Chugging along

Nov 06, 2011 16:28

On this the sixth day of NaNo, I finished a second novel chapter (which puts me halfway, or maybe two-fifths of the way, through my writing goal for the novel for this month; I was a little vague). This puts me at nineteen chapters complete (out of probably twenty-five), 71,601 words, 301 manuscript pages. I think another two thousand words or so will make this the longest original work I've ever written, surpassing the novel I wrote in high school. In word count and so very many other ways.

I totally failed to write yesterday, being busy with various social activities and the first college football game I'd gotten to watch since September (...good try, Wolverines), so today's writing (so far) puts me about 770 words behind winning pace. I can absolutely knock off 770 words before bedtime.

I also sent a story off to Asimov's and a story to Beneath Ceaseless Skies, and at this point I'm just going to be assured that the one with aliens went to Asimov's and the one with magic went to Beneath Ceaseless Skies, because yes. I am assured of this.

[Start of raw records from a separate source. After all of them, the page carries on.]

Simulation summary

In1 K1 O8 W2 (space group P$\bar{3}$m1) by PET-OMat-S (machine-learned potential) → volume 19 Å³/atom; vs experimental value: In1 K1 O8 W2 (P-3c1): volume = 17.56 Å³/atom (diffraction)
InAl2P2As (space group Imm2) by PET-OMAD-S (machine-learned potential) → volume 23 Å³/atom
ordered FeSn$_{0.5}$Si$_{0.5}$ (space group Immm) by AM05 → volume 12 Å³/atom
Ge5 S1 Se2 Te2 (space group R$\bar{3}$m) by r2SCAN → volume 23 Å³/atom
Nb2InC (space group R3m) by r2SCAN → volume 16 Å³/atom
rock salt PbSe by r2SCAN → volume 29 Å³/atom; vs experimental value: volume = 28.71 Å³/atom (diffraction)
Ga2 Zn1 (space group C2/m) by HISS+SOC → volume 17 Å³/atom
Al2 As6 Ga5 Sb1 (space group R3m) by PET-OMAD-S+D3(BJ) (machine-learned potential) → volume 23 Å³/atom
As1 Cu3 S4 (space group P$\bar{4}$3m) by PBEsol+D3 → volume 18 Å³/atom; vs experimental value: As1 Cu3 S4 (Pmn21): volume = 18.27 Å³/atom (diffraction)
Bi2 O6 S1 (space group C2/c) by MACE-MPA-0+D3(BJ) (machine-learned potential) → volume 13 Å³/atom
CaZnOTe (space group P63mc) by HSE06 → volume 22 Å³/atom
C1 Ga1 Nb2 (space group R3m) by r2SCAN → volume 14 Å³/atom
C1 Ge6 Si1 (space group R3m), uniaxially strained by -1% along [0001] by HISS → volume 19 Å³/atom
YZnBC (space group P4/nmm) by HSE06 → volume 13 Å³/atom
Li1 Rb1 S2 Zn1 (space group C2/c) by LDA → volume 21 Å³/atom
Mg2 Pt1 Zn1 (space group P6$_3$/mmc) by HISS → volume 18 Å³/atom
N1 O1 Se2 (space group P$\bar{1}$), at 2 GPa by rVV10 → volume 18 Å³/atom
Fe3 Se1 (space group Cmcm) by HSE06 → volume 15 Å³/atom
N1 Nb3 (space group P$\bar{6}$m2) by r2SCAN → volume 15 Å³/atom
In1 Nb1 Ni2 (space group Fm$\bar{3}$m) by r2SCAN → volume 14 Å³/atom
tetragonal PtS by r2SCAN → volume 19 Å³/atom; vs experimental value: volume = 18.36 Å³/atom (diffraction)
Al1 Cu1 Sn1 Te4 (space group I$\bar{4}$) by r2SCAN → volume 32 Å³/atom
PbCd4SeTe4 (space group I4/mmm) by rev-vdW-DF2 → volume 29 Å³/atom
N6 Ru3 Ta2 V1 (space group P$\bar{6}$m2) by optPBE-vdW → volume 11 Å³/atom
{"formula": "TaGe", "sg": "P213, no. 198", "xc": "DFT (PBEsol)", "e-ph coupling constant": 0.314, "electron mean free path (EMFP) at room temperature [nm]": 8.490}
{"formula": "GaAl5", "sg": "Cmmm, no. 65", "xc": "r2SCAN meta-GGA", "e-ph coupling constant": 0.467, "electron mean free path (EMFP) at room temperature [nm]": 18.05}
{"formula": "Ta2GaTiC4", "sg": "P2/m, no. 10", "xc": "r2SCAN meta-GGA", "e-ph coupling constant": 0.633, "electron mean free path (EMFP) at room temperature [nm]": 4.903}
{"formula": "AlAg", "sg": "P2/m, no. 10", "xc": "DFT (PBEsol)", "e-ph coupling constant": 0.399, "electron mean free path (EMFP) at room temperature [nm]": 11.94}
{"formula": "FeB-type LaSi", "sg": "Pnma", "xc": "DFT (PBEsol)", "e-ph coupling constant": 0.483, "electron mean free path (EMFP) at room temperature [nm]": 3.130}
{"formula": "antiperovskite InSc3N", "xc": "r2SCAN meta-GGA", "e-ph coupling constant": 0.171, "electron mean free path (EMFP) at room temperature [nm]": 9.785}
{"formula": "half-Heusler NiTiSb", "xc": "r2SCAN meta-GGA", "e-ph coupling constant": 0.501, "electron mean free path (EMFP) at room temperature [nm]": 2.371}
{"formula": "AlHfZrC", "sg": "P-3m1, no. 164", "xc": "DFT (PBEsol)", "remark": "doubtful", "e-ph coupling constant": 0.223}
{"formula": "InLi2Ca", "sg": "Fm-3m, no. 225", "xc": "DFT (PBEsol)", "e-ph coupling constant": 0.488, "electron mean free path (EMFP) at room temperature [nm]": 4.919}
{"formula": "Ni2PtMo", "sg": "Pmm2, no. 25", "xc": "r2SCAN meta-GGA", "remark": "doubtful", "e-ph coupling constant": 0.667, "electron mean free path (EMFP) at room temperature [nm]": 2.838}
{"formula": "PdPtTa2", "sg": "Cmmm, no. 65", "xc": "r2SCAN meta-GGA", "e-ph coupling constant": 0.424, "electron mean free path (EMFP) at room temperature [nm]": 6.706}
{"formula": "GaMg7", "sg": "Fm-3m, no. 225", "xc": "r2SCAN meta-GGA", "e-ph coupling constant": 0.411, "electron mean free path (EMFP) at room temperature [nm]": 13.39}
{"formula": "MoWTaAg", "sg": "Cmm2, no. 35", "xc": "r2SCAN meta-GGA", "e-ph coupling constant": 0.775, "electron mean free path (EMFP) at room temperature [nm]": 5.155}
{"formula": "ZrSn2", "sg": "Fddd", "xc": "r2SCAN meta-GGA", "e-ph coupling constant": 0.289, "electron mean free path (EMFP) at room temperature [nm]": 12.52}
{"formula": "TiVGeSi3", "sg": "C2", "xc": "r2SCAN meta-GGA", "e-ph coupling constant": 0.224, "electron mean free path (EMFP) at room temperature [nm]": 14.61}
{"formula": "Ti2Hf2CN3", "sg": "Imm2", "case": "on the lattice of Ti2Nb2CN3", "xc": "DFT (PBEsol)", "e-ph coupling constant": 0.487, "electron mean free path (EMFP) at room temperature [nm]": 6.532}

On an entirely different note: I've been running every other day for the last few weeks. Very slowly, and with a lot of walking in between--following Doctor Mama's instructions for maggots with some influence from the couch to 5k program. (When I realized that it was okay to stop running before I was totally exhausted, walk until I caught my breath, and then start running again, that was when I started thinking maybe I could do this running thing.)

That said, I run literally no faster than I walk, and I'm sure I don't cut an impressive figure in my maize and blue hoodie and fleece pants here in Badger country. But yesterday, in the walk between minute eleven and minute twelve of running, I was huffing along, catching my breath and assuring myself that I just had to run one more time and then I'd be home, and it was okay to be tired and I'd get my breath back any second now, and then I heard someone crunching through the leaves behind me, actually running.

I moved all the way over on the sidewalk to let him past, and as he drew even with me he looked over. He nodded and gave me a sort of good-work-keep-it-up smile.

The twelfth minute was the easiest one I ran, with a huge grin on my face. That was the most I've felt like A Runner yet.